Recent Power Management Core Changes in Linux - Rafael Wysocki
Suspend-to-idle: Instead of suspending to RAM, you suspend all devices and then you let all the cores run in idle waiting for an interrupt.
Why suspend to idle? No platform support required. You don't go through firmware, so it may be faster. You reduce the number of interrupts. It won't get any interrupts until you hit a key in the keyboard, not even timer. All devices are forced to low power states.
- Kevin: when you freeze userspace, all drivers should transition to idle
- Rafael: in theory yes, but with this we just force the drivers.
Quiescent mode, shipped in 4.0
enable_irq_wake() sets a flag for suspend to idle
There are a number of changes that have gone in since 3.15 related to that, mostly optimizations to get suspend/resume to work as fast as possible.
Framework for interrupt wakeups. If you know this is an interrupt just to wakeup the system, you only have to call a function to set it.

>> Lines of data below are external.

Relaxed structures: amorphous SiO2/HfO2 with an oxide layer of 75% Gd and 25% Ti

Each slab has the added oxide between SiO2 below and HfO2 above. Learned potentials melted, quenched and relaxed it. DFT then relaxed only its middle, for up to 12 steps.

A slab (Gd6Hf24O109Si24Ti2), relaxed in r2SCAN:
165
Lattice="10.5 0 0 0 10.5 0 0 0 29" pbc="T T F"
O 4.412 6.795 5.273
O 7.144 5.593 5.374
O 6.762 8.245 5.412
O 9.366 8.758 5.421
O 7.743 0.365 5.607
O 1.712 7.989 5.603
O 1.966 5.513 5.809
Si 6.051 6.814 5.788
O 9.973 4.476 5.855
Si 2.872 6.86 5.994
Si 7.913 9.271 6.002
O 7.751 3.126 6.152
Si 8.308 4.665 6.178
Si 0.274 8.526 6.241
O 5.55 1.588 6.282
Si 7.18 1.645 6.482
Si 0.908 4.649 6.715
O 0.64 10.018 6.732
O 3.124 0.401 6.833
O 1.903 3.441 7.238
Si 4.538 0.977 7.4
O 5.881 6.712 7.4
O 10.245 7.582 7.441
O 8.402 5.485 7.575
O 3.268 7.054 7.571
Si 1.796 0.036 7.703
O 7.734 9.245 7.65
O 4.245 4.676 7.776
O 7.498 1.3 8.06
O 0.429 5.288 8.147
Si 3.195 3.532 8.25
Si 4.544 6.226 8.158
Si 9.655 6.299 8.226
O 5.365 10.351 8.251
O 4.045 2.17 8.358
O 1.057 1.199 8.598
Si 6.973 10.341 8.609
O 2.264 9.379 8.749
O 2.731 3.892 9.746
O 9.225 6.763 9.701
O 4.462 6.3 9.763
Si 0.653 1.207 10.165
O 7.271 10.264 10.181
O 9.691 0.573 10.393
Si 2.365 9.32 10.392
O 0.583 2.725 10.696
O 6.699 6.556 10.703
O 1.742 0.26 10.933
O 1.542 8.078 10.908
Si 1.783 3.783 11.035
Si 8.251 6.621 10.976
O 3.902 9.237 11.018
Si 8.25 0.741 11.09
Si 5.225 5.973 11.143
O 7.755 2.207 11.376
O 1.302 5.17 11.611
O 8.593 7.99 11.83
O 5.384 4.56 11.858
O 8.843 5.466 11.907
O 2.594 2.999 12.237
O 4.533 6.932 12.308
Gd 0.397 6.963 12.252
Si 4.542 8.598 12.356
O 6.141 8.945 12.524
Gd 7.426 3.936 12.607
O 8.309 10.474 12.562
Si 7.717 8.995 12.774
O 0.796 8.931 13.578
O 3.802 8.953 13.721
Si 2.238 2.918 13.783
O 6.758 5.733 13.969
O 0.907 1.969 14.115
O 2.332 4.529 14.347
O 8.143 8.525 14.296
O 10.488 5.955 14.364
Ti 0.906 10.397 14.418
O 3.466 2.218 14.556
Gd 4.802 5.641 14.598
O 8.447 3.752 14.676
Gd 8.428 5.953 15.23
Si 1.198 5.363 15.25
O 9.786 10.357 15.415
Gd 9.6 2.328 15.662
Si 8.451 9.38 15.666
Gd 4.13 9.094 15.818
O 1.989 10.407 15.899

O 4.404 5.859 14.168
Yb 2.97 7.567 14.248
Hf 5.162 1.442 14.304
O 9.539 0.373 14.398
O 3.978 10.408 14.396
O 1.625 9.289 14.495
Si 2.347 0.2 14.735
Si 5.779 5.811 14.935
O 4.211 2.565 15.693
O 6.54 1.548 15.755
O 6.183 4.491 15.797
O 10.087 5.242 15.871
O 1.595 3.377 15.97
O 6.079 7.045 15.992
O 9.107 7.893 16.042
Yb 8.522 0.828 16.103
Yb 8.181 5.916 16.239
O 2.305 0.661 16.299
O 9.417 2.786 16.41
Si 0.144 3.881 16.416
O 2.673 7.314 16.374
Hf 5.84 2.949 17.133
Hf 2.823 2.276 17.257
O 7.637 9.63 17.704
O 4.116 3.982 17.816
Yb 5.944 8.178 17.823
O 7.599 4.323 17.891
Hf 9.392 8.382 17.889
O 0.663 9.38 17.888
O 9.632 0.846 17.979
Hf 2.193 8.028 18.032
O 4.593 1.458 18.108
O 0.371 3.902 18.088
O 3.994 9.058 18.095
O 7.926 6.967 18.291
O 7.237 1.889 18.367
O 0.182 6.921 18.499
Hf 9.047 2.856 18.558
O 2.141 1.349 18.977
O 5.53 6.533 19.128
O 2.542 6.463 19.235
Hf 3.946 0.057 19.391
Hf 0.497 0.268 19.433
Hf 4.053 5.12 19.436
Hf 7.752 0.254 19.456
Hf 0.754 5.332 19.506
Hf 7.28 5.479 19.503
O 5.884 9.793 19.84
O 9.241 4.485 19.942
O 9.278 9.392 19.898
O 2.318 4.112 20.004
O 5.824 4.137 19.991
O 2.229 9.464 19.971
O 9.317 1.633 20.136
O 0.545 0.143 21.582
O 4.055 0.143 21.584
O 7.544 0.143 21.585
O 0.549 5.394 21.582
O 4.053 5.392 21.583
O 7.547 5.393 21.583
O 0.549 2.863 21.771
O 4.051 2.862 21.773
O 7.553 2.863 21.775
O 0.545 8.114 21.785
O 4.048 8.113 21.782
O 7.543 8.112 21.784
Hf 2.301 3.977 22.06
Hf 5.801 3.98 22.06
Hf 9.3 3.978 22.061
Hf 2.296 9.225 22.066
Hf 5.796 9.23 22.071
Hf 9.293 9.226 22.068
Hf 0.547 1.39 23.165
Hf 4.049 1.391 23.167
Hf 7.549 1.392 23.169
Hf 0.545 6.637 23.171
Hf 4.047 6.638 23.171
Hf 7.543 6.637 23.172
O 2.297 0.091 23.538
O 5.797 0.095 23.547
O 9.294 0.092 23.541
O 2.296 5.338 23.538
O 5.798 5.34 23.542
O 9.297 5.34 23.54
O 2.298 2.533 23.584
O 5.8 2.537 23.586
O 9.302 2.535 23.591
O 2.297 7.78 23.594
O 5.794 7.784 23.6
O 9.293 7.781 23.596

-Paul: Have you thought about using cgroup freezer to freeze part of the system
- PeterZ: cgroup freezer is very broken. freeze works because it's done for all the system, cgroup freeze has dependencies that haven't been properly solved.
- Paul: Is this due to locking and priority inversion?
- Paul: Is the problem just between userspace processes, or does it include kernel resources also?
- Rafael: some parts of userspace don't handel very well being frozen while other tasks are not frozen. When everything's frozen, you don't have to worry about priority inversion for example. In windows there's an API to participate in the way the system is suspended. For that, you need application writers to do the right thing.